I've been participating in another forum in a thread about photographing art pieces at art fairs and copyright infringement by doing so. The author, a painter, made several claims that I find dubious from a legal perspective (though I am not a lawyer).

His main claim is that "photographing art without permission is theft," even when standing on public ground, outside of the artist's tent.

From what I know, the very act of photographing something is not theft or illegal, but the subsequent use of the photograph for commercial purposes is.

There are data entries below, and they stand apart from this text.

Computed values

Q: What does r2SCAN give for Sc3NiPd2Sn3 in P-62m (remark: metallic, and in good metals electrons carry most of the heat)?
A: The Pugh's ductility index (B/G) is 1.97, the longitudinal wave velocity is 5.06 km s⁻¹, the shear wave velocity is 2.78 km s⁻¹, the average sound velocity is 3.10 km s⁻¹, the Debye temperature is 348 K and the minimum lattice thermal conductivity κ_min is 0.84 W/m·K.

Task: estimate the r2SCAN result for SrNi3In2 in P6/mmm (remark: metallic, and in good metals electrons carry most of the heat).
Answer: Pugh's ductility index (B/G) 1.85, longitudinal wave velocity 4.61 km s⁻¹, shear wave velocity 2.59 km s⁻¹, average sound velocity 2.88 km s⁻¹, Debye temperature 324 K and minimum lattice thermal conductivity κ_min 0.78 W/m·K

Task: estimate the r2SCAN result for In2Ti3S8 in C2/m.
Answer: Pugh's ductility index (B/G) 2.52, longitudinal wave velocity 5.28 km s⁻¹, shear wave velocity 2.69 km s⁻¹, average sound velocity 3.01 km s⁻¹, Debye temperature 323 K and minimum lattice thermal conductivity κ_min 0.77 W/m·K

Task: estimate the r²SCAN+rVV10 result for RbMgScTe3 in P2_1/m.
Answer: Pugh's ductility index (B/G) 1.43, longitudinal wave velocity 3.07 km s⁻¹, shear wave velocity 1.85 km s⁻¹, average sound velocity 2.04 km s⁻¹, Debye temperature 187 K and minimum lattice thermal conductivity κ_min 0.36 W/m·K

Q: What does r2SCAN give for CaY3Pt2 in Pmc2_1 (remark: metallic, and in good metals electrons carry most of the heat)?
A: The Pugh's ductility index (B/G) is 3.14, the longitudinal wave velocity is 3.55 km s⁻¹, the shear wave velocity is 1.68 km s⁻¹, the average sound velocity is 1.89 km s⁻¹, the Debye temperature is 191 K and the minimum lattice thermal conductivity κ_min is 0.44 W/m·K.

Q: What does r2SCAN give for Sc3Zr3TaN8 in R-3m (remark: metallic, and in good metals electrons carry most of the heat)?
A: The Pugh's ductility index (B/G) is 1.36, the longitudinal wave velocity is 8.20 km s⁻¹, the shear wave velocity is 5.00 km s⁻¹, the average sound velocity is 5.52 km s⁻¹, the Debye temperature is 713 K and the minimum lattice thermal conductivity κ_min is 1.9 W/m·K.

Q: What does r2SCAN give for Sc10C3Bi4 in I4/mmm (remark: metallic, and in good metals electrons carry most of the heat)?
A: The Pugh's ductility index (B/G) is 1.64, the longitudinal wave velocity is 4.96 km s⁻¹, the shear wave velocity is 2.88 km s⁻¹, the average sound velocity is 3.19 km s⁻¹, the Debye temperature is 349 K and the minimum lattice thermal conductivity κ_min is 0.80 W/m·K.

Task: estimate the r2SCAN result for HfTi4Ru in C2/m (remark: metallic, and in good metals electrons carry most of the heat).
Answer: Pugh's ductility index (B/G) 1.93, longitudinal wave velocity 5.54 km s⁻¹, shear wave velocity 3.06 km s⁻¹, average sound velocity 3.41 km s⁻¹, Debye temperature 395 K and minimum lattice thermal conductivity κ_min 0.98 W/m·K

Q: What does r2SCAN give for Mg2CuN in Cmcm (remark: metallic, and in good metals electrons carry most of the heat)?
A: The Pugh's ductility index (B/G) is 1.71, the longitudinal wave velocity is 6.01 km s⁻¹, the shear wave velocity is 3.44 km s⁻¹, the average sound velocity is 3.82 km s⁻¹, the Debye temperature is 478 K and the minimum lattice thermal conductivity κ_min is 1.3 W/m·K.

Task: estimate the r2SCAN result for barium aluminum borate difluoride in P-62c.
Answer: Pugh's ductility index (B/G) 1.84, longitudinal wave velocity 5.52 km s⁻¹, shear wave velocity 3.10 km s⁻¹, average sound velocity 3.45 km s⁻¹, Debye temperature 447 K and minimum lattice thermal conductivity κ_min 1.2 W/m·K

Q: What does r2SCAN give for Sc3GaN in Cmcm (remark: metallic, and in good metals electrons carry most of the heat)?
A: The Pugh's ductility index (B/G) is 1.38, the longitudinal wave velocity is 7.03 km s⁻¹, the shear wave velocity is 4.26 km s⁻¹, the average sound velocity is 4.71 km s⁻¹, the Debye temperature is 546 K and the minimum lattice thermal conductivity κ_min is 1.3 W/m·K.

Q: What does r2SCAN give for V3W2 in C2/m (remark: metallic, and in good metals electrons carry most of the heat)?
A: The Pugh's ductility index (B/G) is 4.05, the longitudinal wave velocity is 5.15 km s⁻¹, the shear wave velocity is 2.22 km s⁻¹, the average sound velocity is 2.51 km s⁻¹, the Debye temperature is 308 K and the minimum lattice thermal conductivity κ_min is 0.91 W/m·K.

Q: What does r²SCAN+rVV10 give for sodium tricyanomelaminate trihydrate in P-62c?
A: The Pugh's ductility index (B/G) is 2.10, the longitudinal wave velocity is 5.25 km s⁻¹, the shear wave velocity is 2.83 km s⁻¹, the average sound velocity is 3.16 km s⁻¹, the Debye temperature is 428 K and the minimum lattice thermal conductivity κ_min is 1.3 W/m·K.

Task: estimate the r2SCAN result for Sr2MnZn2As2O2 in I4/mmm (remark: metallic, and in good metals electrons carry most of the heat).
Answer: Pugh's ductility index (B/G) 1.70, longitudinal wave velocity 4.78 km s⁻¹, shear wave velocity 2.74 km s⁻¹, average sound velocity 3.05 km s⁻¹, Debye temperature 348 K and minimum lattice thermal conductivity κ_min 0.84 W/m·K
As measured, Sr2MnZn2As2O2 (I4/mmm) has a Debye temperature of 252 K (polycrystal, calorimetric, T^3 term of heat capacity).

Q: What does r2SCAN give for Ni4Cu2Si7 in C2/m (remark: metallic, and in good metals electrons carry most of the heat)?
A: The Pugh's ductility index (B/G) is 2.17, the longitudinal wave velocity is 6.94 km s⁻¹, the shear wave velocity is 3.71 km s⁻¹, the average sound velocity is 4.14 km s⁻¹, the Debye temperature is 524 K and the minimum lattice thermal conductivity κ_min is 1.4 W/m·K.

Task: estimate the r2SCAN result for Cu2HgIn2S5 in Cm.
Answer: Pugh's ductility index (B/G) 2.91, longitudinal wave velocity 4.33 km s⁻¹, shear wave velocity 2.10 km s⁻¹, average sound velocity 2.36 km s⁻¹, Debye temperature 250 K and minimum lattice thermal conductivity κ_min 0.60 W/m·K

Q: What does r²SCAN+U give for MgFeF4 in Cmmm?
A: The Pugh's ductility index (B/G) is 2.79, the longitudinal wave velocity is 6.56 km s⁻¹, the shear wave velocity is 3.23 km s⁻¹, the average sound velocity is 3.63 km s⁻¹, the Debye temperature is 477 K and the minimum lattice thermal conductivity κ_min is 1.4 W/m·K.

Q: What does r2SCAN give for La8Co3 in R-3 (remark: metallic, and in good metals electrons carry most of the heat)?
A: The Pugh's ductility index (B/G) is 4.12, the longitudinal wave velocity is 2.32 km s⁻¹, the shear wave velocity is 0.99 km s⁻¹, the average sound velocity is 1.12 km s⁻¹, the Debye temperature is 107 K and the minimum lattice thermal conductivity κ_min is 0.25 W/m·K.

Task: estimate the r2SCAN result for Ti2CoNiIr2Al2 in P-4m2 (remark: metallic, and in good metals electrons carry most of the heat).
Answer: Pugh's ductility index (B/G) 2.44, longitudinal wave velocity 5.68 km s⁻¹, shear wave velocity 2.92 km s⁻¹, average sound velocity 3.27 km s⁻¹, Debye temperature 410 K and minimum lattice thermal conductivity κ_min 1.1 W/m·K

Task: estimate the r2SCAN result for Mn2CrGe in F-43m (remark: metallic, and in good metals electrons carry most of the heat).
Answer: Pugh's ductility index (B/G) 3.71, longitudinal wave velocity 4.42 km s⁻¹, shear wave velocity 1.97 km s⁻¹, average sound velocity 2.22 km s⁻¹, Debye temperature 271 K and minimum lattice thermal conductivity κ_min 0.78 W/m·K

Q: What does r2SCAN give for Sc5Sb2 in Cmcm (remark: metallic, and in good metals electrons carry most of the heat)?
A: The Pugh's ductility index (B/G) is 1.66, the longitudinal wave velocity is 5.27 km s⁻¹, the shear wave velocity is 3.04 km s⁻¹, the average sound velocity is 3.38 km s⁻¹, the Debye temperature is 351 K and the minimum lattice thermal conductivity κ_min is 0.77 W/m·K.

Q: What does r²SCAN+rVV10 give for K2ZrTe3 in P21/c?
A: The Pugh's ductility index (B/G) is 2.55, the longitudinal wave velocity is 2.49 km s⁻¹, the shear wave velocity is 1.26 km s⁻¹, the average sound velocity is 1.42 km s⁻¹, the Debye temperature is 128 K and the minimum lattice thermal conductivity κ_min is 0.26 W/m·K.

Q: What does r2SCAN give for La2Pd4InGa3 in P-4m2 (remark: metallic, and in good metals electrons carry most of the heat)?
A: The Pugh's ductility index (B/G) is 6.41, the longitudinal wave velocity is 3.85 km s⁻¹, the shear wave velocity is 1.38 km s⁻¹, the average sound velocity is 1.57 km s⁻¹, the Debye temperature is 171 K and the minimum lattice thermal conductivity κ_min is 0.49 W/m·K.

Q: What does r2SCAN give for LaScSi in P4/nmm (remark: metallic, and in good metals electrons carry most of the heat)?
A: The Pugh's ductility index (B/G) is 1.62, the longitudinal wave velocity is 5.07 km s⁻¹, the shear wave velocity is 2.95 km s⁻¹, the average sound velocity is 3.27 km s⁻¹, the Debye temperature is 331 K and the minimum lattice thermal conductivity κ_min is 0.70 W/m·K.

He wants exhibitors to put the following sign (emphasis mine):

Quote
ATTEMPTING TO
PHOTOGRAPH ARTWORK
WITHOUT ATTENDANT’S
PERMISSION :
1) SHALL CONSTITUTE PRIMA
FACIA EVIDENCE OF
CONSPIRACY TO ENGAGE IN
COPYRIGHT PIRACY AND MAY
BE SUBJECT TO LEGAL OR
CIVIL PROSECUTION;
2) SHALL CONSTITUTE
PERMISSION TO SURRENDER
THE IMAGE/S
BY REVIEW AND
DELETION, BY EXPOSING
FILM
, OR BY SURRENDERING
THE CAMERA
;
3) SHALL CONSTITUTE
PERMISSION TO PROVIDE
IDENTIFICATION
TO
ATTENDANT.
DOES NOT APPLY TO EVENT
STAFF, SECURITY, OR TO
CREDENTIALED NEWS MEDIA
ON ASSIGNMENT.
Sign courtesy of ARTandJUNK.com art show artists’ anti-piracy services.
Distribute freely. ARTandJUNK.com disclaims liability from use of the sign.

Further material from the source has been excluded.